During his presidency, Trump took a hard-line stance against major oil producers Iran and Venezuela by means of crippling sanctions, tightening global oil supplies. He also drove an escalation of trade tensions with China that prompted a rerouting of global commodity trade flows. And his support for American shale producers helped the nation’s output rise to a record, adding more supplies to the global pool.

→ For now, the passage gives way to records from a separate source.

Computed values

[GGA-PBEsol] SrPtZn2Si (I4mm): elastic constant C33 = 140.9 GPa, elastic constant C44 = 39.95 GPa, Drude plasma energy (mean over directions) = 4.926 eV, Drude plasma energy (in the basal plane) = 4.457 eV, Drude plasma energy (along c) = 5.750 eV, resistivity times mean free path, ρλ (mean over directions) = 15.94 10⁻¹⁶ Ω m²
[r²SCAN] MgCu2SnTe4 (I-42m): elastic constant C33 = 66.90 GPa, elastic constant C44 = 26.19 GPa, Poisson's ratio (Hill average) = 0.318, longitudinal speed of sound in a polycrystal = 3.698 km/s, transverse speed of sound in a polycrystal = 1.911 km/s, elastic Debye temperature = 205.1 K
[HSE] NbGeP (P4/nmm): elastic constant C33 = 417.6 GPa, elastic constant C44 = 81.54 GPa, Poisson's ratio (Hill average) = 0.234, longitudinal speed of sound in a polycrystal = 6.820 km/s, transverse speed of sound in a polycrystal = 4.020 km/s, elastic Debye temperature = 529.1 K
[GGA-PBEsol] Ru2Ni (P-62m): elastic constant C33 = 548.5 GPa, elastic constant C44 = 117.0 GPa, Drude plasma energy (mean over directions) = 4.700 eV, Drude plasma energy (in the basal plane) = 4.343 eV, Drude plasma energy (along c) = 5.342 eV, resistivity times mean free path, ρλ (mean over directions) = 7.093 10⁻¹⁶ Ω m²
[GGA-PBEsol] ordered Mg0.5Cd0.25Zn0.25S (P-4m2): elastic constant C33 = 79.67 GPa, elastic constant C44 = 28.56 GPa, Poisson's ratio (Hill average) = 0.354, longitudinal speed of sound in a polycrystal = 5.218 km/s, transverse speed of sound in a polycrystal = 2.483 km/s, elastic Debye temperature = 295.9 K
[PBE0] HgGeF6 (R-3): elastic constant C33 = 45.40 GPa, elastic constant C44 = 20.73 GPa, Poisson's ratio (Hill average) = 0.203, longitudinal speed of sound in a polycrystal = 2.463 km/s, transverse speed of sound in a polycrystal = 1.504 km/s, elastic Debye temperature = 202.2 K
[GGA-PBEsol] Hf2PdAl3 (R-3m): elastic constant C33 = 271.4 GPa, elastic constant C44 = 79.20 GPa, Drude plasma energy (mean over directions) = 3.603 eV, Drude plasma energy (in the basal plane) = 3.360 eV, Drude plasma energy (along c) = 4.047 eV, resistivity times mean free path, ρλ (mean over directions) = 14.89 10⁻¹⁶ Ω m²
[GGA-PBEsol] LiCuInGaTe4 (I-4): elastic constant C33 = 57.15 GPa, elastic constant C44 = 19.35 GPa, highest zone-centre vibration of the computed cell = 373.0 cm⁻¹, energy of mixing from Cu2InGaTe4 and Li2InGaTe4 in the I-4 structure = 9.141 meV/atom, Poisson's ratio (Hill average) = 0.316, longitudinal speed of sound in a polycrystal = 3.347 km/s
[GGA-PBEsol] Zr3AgZn2 (P4/mmm): elastic constant C33 = 131.6 GPa, elastic constant C44 = 58.62 GPa, Poisson's ratio (Hill average) = 0.384, longitudinal speed of sound in a polycrystal = 4.516 km/s, transverse speed of sound in a polycrystal = 1.963 km/s, elastic Debye temperature = 250.1 K
[GGA-PBEsol] Sc2AsSe (P63/mmc): elastic constant C33 = 165.9 GPa, elastic constant C44 = 77.66 GPa, Poisson's ratio (Hill average) = 0.232, longitudinal speed of sound in a polycrystal = 5.783 km/s, transverse speed of sound in a polycrystal = 3.416 km/s, elastic Debye temperature = 415.7 K
[rVV10] Y3BiSe4F4 (P3m1): elastic constant C33 = 88.58 GPa, elastic constant C44 = 31.49 GPa, highest zone-centre vibration of the computed cell = 352.6 cm⁻¹, energy of mixing from BiSeF and YSeF in the P3m1 structure = -7.305 meV/atom, Poisson's ratio (Hill average) = 0.296, longitudinal speed of sound in a polycrystal = 4.383 km/s
[GAM] B3N2P (I-4m2): elastic constant C33 = 571.0 GPa, elastic constant C44 = 292.8 GPa, Poisson's ratio (Hill average) = 0.121, Vickers hardness (empirical estimate) = 38.68 GPa, longitudinal speed of sound in a polycrystal = 13.45 km/s, transverse speed of sound in a polycrystal = 8.831 km/s
[BEEF-vdW] SrCo2In2 (I4/mmm): elastic constant C33 = 106.0 GPa, elastic constant C44 = 36.16 GPa, Poisson's ratio (Hill average) = 0.304, longitudinal speed of sound in a polycrystal = 3.981 km/s, transverse speed of sound in a polycrystal = 2.113 km/s, elastic Debye temperature = 253.5 K
[HISS] Ti5Nb (P6/mmm): elastic constant C33 = 339.1 GPa, elastic constant C44 = 77.54 GPa, highest zone-centre vibration of the computed cell = 341.2 cm⁻¹, Poisson's ratio (Hill average) = 0.272, longitudinal speed of sound in a polycrystal = 6.796 km/s, transverse speed of sound in a polycrystal = 3.805 km/s
[GGA-PBEsol] YScAl2O6 (R-3): elastic constant C33 = 254.7 GPa, elastic constant C44 = 65.49 GPa, highest zone-centre vibration of the computed cell = 680.3 cm⁻¹, energy of mixing from YSc3O6 and YAl3O6 in the R-3 structure = -1.527 meV/atom, Poisson's ratio (Hill average) = 0.271, longitudinal speed of sound in a polycrystal = 8.335 km/s
[GGA-PBEsol] SrZnSn (P63/mmc): elastic constant C33 = 44.43 GPa, elastic constant C44 = 31.27 GPa, Drude plasma energy (mean over directions) = 1.663 eV, Drude plasma energy (in the basal plane) = 1.934 eV, Drude plasma energy (along c) = 0.901 eV, resistivity times mean free path, ρλ (mean over directions) = 90.84 10⁻¹⁶ Ω m²
[GGA-PBEsol] Be5Ti (P6/mmm): elastic constant C33 = 303.2 GPa, elastic constant C44 = 169.7 GPa, Drude plasma energy (mean over directions) = 3.254 eV, Drude plasma energy (in the basal plane) = 3.325 eV, Drude plasma energy (along c) = 3.109 eV, resistivity times mean free path, ρλ (mean over directions) = 17.36 10⁻¹⁶ Ω m²
[GGA-PBEsol] MgYNi2Bi2 (P-3m1): elastic constant C33 = 108.3 GPa, elastic constant C44 = 27.95 GPa, Poisson's ratio (Hill average) = 0.342, longitudinal speed of sound in a polycrystal = 3.718 km/s, transverse speed of sound in a polycrystal = 1.821 km/s, elastic Debye temperature = 225.6 K
[GGA-PBEsol] ordered BaGe1.5Si0.5 (P-6m2): elastic constant C33 = 73.51 GPa, elastic constant C44 = 37.22 GPa, Drude plasma energy (mean over directions) = 4.042 eV, Drude plasma energy (in the basal plane) = 4.503 eV, Drude plasma energy (along c) = 2.911 eV, resistivity times mean free path, ρλ (mean over directions) = 20.18 10⁻¹⁶ Ω m²
[B3LYP] CaB2GeO6 (R-3): elastic constant C33 = 159.9 GPa, elastic constant C44 = 50.19 GPa, Poisson's ratio (Hill average) = 0.269, longitudinal speed of sound in a polycrystal = 7.866 km/s, transverse speed of sound in a polycrystal = 4.424 km/s, elastic Debye temperature = 674.7 K
[GGA-PBEsol] BaLuPd2Ga2 (P-3m1): elastic constant C33 = 74.44 GPa, elastic constant C44 = 11.45 GPa, Drude plasma energy (mean over directions) = 4.266 eV, Drude plasma energy (in the basal plane) = 4.816 eV, resistivity times mean free path, ρλ (mean over directions) = 14.30 10⁻¹⁶ Ω m², resistivity times mean free path, ρλ (in the basal plane) = 11.87 10⁻¹⁶ Ω m²
[HSE] Ti4AlO2S (P-6m2): elastic constant C33 = 330.3 GPa, elastic constant C44 = 142.7 GPa, Poisson's ratio (Hill average) = 0.231, longitudinal speed of sound in a polycrystal = 8.421 km/s, transverse speed of sound in a polycrystal = 4.980 km/s, elastic Debye temperature = 712.8 K
[r2SCAN+D3(BJ)] TiAs2O6Cl2 (P-3): elastic constant C33 = 13.98 GPa, elastic constant C44 = 6.21 GPa, Poisson's ratio (Hill average) = 0.125
[vdW-DF-C09] Sr2SF2 (P-3m1): elastic constant C33 = 112.2 GPa, elastic constant C44 = 41.43 GPa, Poisson's ratio (Hill average) = 0.271, longitudinal speed of sound in a polycrystal = 5.252 km/s, transverse speed of sound in a polycrystal = 2.942 km/s, elastic Debye temperature = 357.2 K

A victory by Biden could pave the way for the roll-out of more fiscal stimulus that could lift equity and commodity markets –- particularly gold, which benefits from a weaker dollar due to money printing — in the near term. It could also lead to stricter regulation of shale drillers and also signal a detente with Iran, which would unleash millions of barrels a day in fresh crude exports. A Biden win would likely accelerate the transition away from fossil fuels in the U.S., which could boost long-term demand for metals like nickel and copper.
A scenario in which neither candidate has a clear path to victory would be murkier for oil and other commodities, as investors would likely seek safe havens like gold while they waited for what could be a long battle over ballots. A marginal win by Biden in which Republicans retain control of the Senate may also unsettle investors, as they would be reminded of the divisions that have stalled promised fiscal stimulus in recent weeks.
“No matter who wins, we’re not going to see an overnight change in policy,” said Andy Lipow, president of Lipow Oil Associates LLC in Houston. “From that standpoint, it would take some time for the oil market to reflect on what those new policies would be and their impact.”
Oil’s futures curve shows there’s still some concern about a potential glut even after signs the OPEC+ alliance will delay easing production cuts. Brent’s three-month timespread was $1.25 a barrel in contango, where prompt prices are cheaper than later-dated ones, compared with around $1 in mid-October.